Dealing with money after someone dies can feel brutally practical at exactly the moment families are least able to face it. But breaking the process into clear steps can help families and executors work out what needs to happen first, and what can wait.
Register the death and find the will
The first step is to register the death. In England, Wales and Northern Ireland, this usually needs to be done within five days, while in Scotland it is eight days. Families should also order several official copies of the death certificate, as banks, insurers, pension providers and other firms may need to see one before they can close accounts, transfer policies or process claims.
The next priority is to find out whether there is a valid will, and who has been named as executor. Ian Futcher, financial adviser at Quilter, says: “In the immediate aftermath of a death, the priority should be to notify key institutions and secure an overview of the deceased’s financial position.”
Notify banks, insurers and pension providers
Once the immediate paperwork is underway, families should start notifying financial providers. “Families should begin contacting banks, pension providers, insurers and any investment firms to notify them of the death,” says Futcher. “Some organisations may have a ‘tell us once’ service, where if you have multiple accounts with a business then you only have to go through the process once. This step should freeze accounts, helping prevent fraud or unauthorised access.”
Make sure to check through paperwork and online accounts where possible to ensure you have covered all the known providers you need to contact.
Build a list of assets and debts
Executors will need to understand what the person owned and what they owed. That may include current accounts, savings, investments, pensions, property, vehicles, jewellery, valuables, credit cards, loans, mortgages and unpaid bills. Doing this early will help avoid delays later, though it is clearly a tough job, particularly if the deceased job-hopped or did not openly explain their financial positions.
“It is also important to establish a clear list of assets and liabilities early on,” says Futcher. “This forms the foundation for the probate process. One of the most common issues is failing to locate all accounts and policies. It is not unusual for individuals to hold multiple pensions, old workplace schemes or smaller savings accounts that can be overlooked.”
Check pensions, life insurance and work benefits
Pensions and life insurance can be especially important because they may provide money to beneficiaries outside the estate. Futcher says: “With pensions, it is important to check nominated beneficiaries and whether expression of wish forms are up to date, as this can significantly influence how benefits are distributed. Life insurance policies should be identified and providers contacted promptly, as these can provide an early source of funds. In addition, employers may offer death-in-service benefits or other support, which can sometimes be overlooked if families are unaware they exist.”
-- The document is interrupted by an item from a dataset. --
First-principles data

Within r2SCAN, the neutral Te(Se) defect (site 4 of 8) in a sheet of Mo₅Se₈Te₂ (30-atom cell, from the pure elements) is found to have a formation energy E_f of 0.71 eV.

Within HSE06, the Pd₆La₂B (0001) surface (space group P3̄m1, no. 164) (5.3 Å film) is found to have a calculated energy band gap of 0.00 eV.

Within HSE06, ZnCuPtTa (space group F4̄3m, no. 216) (remark: doubtful: it includes the strain energy of another functional's geometry) is found to have an enthalpy of formation of -0.41 eV/atom.

AgLa₂Si₃ (space group P6̄m2, no. 187) was studied in OFR2, where its average DOS within approximately ±0.4 eV of the Fermi level equals 0.524 states/eV per atom.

Home, bills and direct debits – and don’t ignore debts
“Empty properties can present both financial and practical challenges,” says Futcher. “Insurers may impose restrictions on cover if a home is left unoccupied for a prolonged period, so policies should be reviewed and the insurer notified where necessary. At the same time, it is important to keep essential bills, such as utilities and insurance, up to date to protect the property. Meanwhile unnecessary direct debits can be identified and stopped to avoid ongoing outgoings.”
It is also vital that executors make a list of debts, including mortgages, loans, credit cards, overdrafts and unpaid household bills, and tell creditors that the person has died. Futcher says: “Outstanding debts should be logged early. These will need to be settled from the estate, but creditors should be informed of the situation to avoid unnecessary pressure during what is already a difficult moment.”
Families should also be aware that probate can take time, which may create short-term cashflow problems. Futcher adds: “People also often underestimate how long probate can take, which can lead to short-term cashflow issues, particularly when it comes to covering funeral costs or ongoing household expenses.”
Keep clear records
Good record-keeping can make a difficult process far easier, particularly if there are several beneficiaries or a more complex estate. “Families and executors should retain copies of all correspondence, statements, valuations and receipts, particularly those relating to account closures and estate expenses,” says Futcher. “It is also helpful to keep a clear audit trail of decisions made and actions taken. This not only supports the probate process but can help avoid disputes later, particularly where estates are more complex or involve multiple beneficiaries.”
While many families avoid talking about death and money, having basic information in one place can save relatives months of stress. Futcher adds: “Having an organised record of assets, liabilities and communications ultimately makes what can be a complex process more manageable. Ideally, much of this would begin prior to any death occurring. A lot of the pain and time can be reduced if families speak with one another, understand the estate, what money is where and where the person would like that money to go.”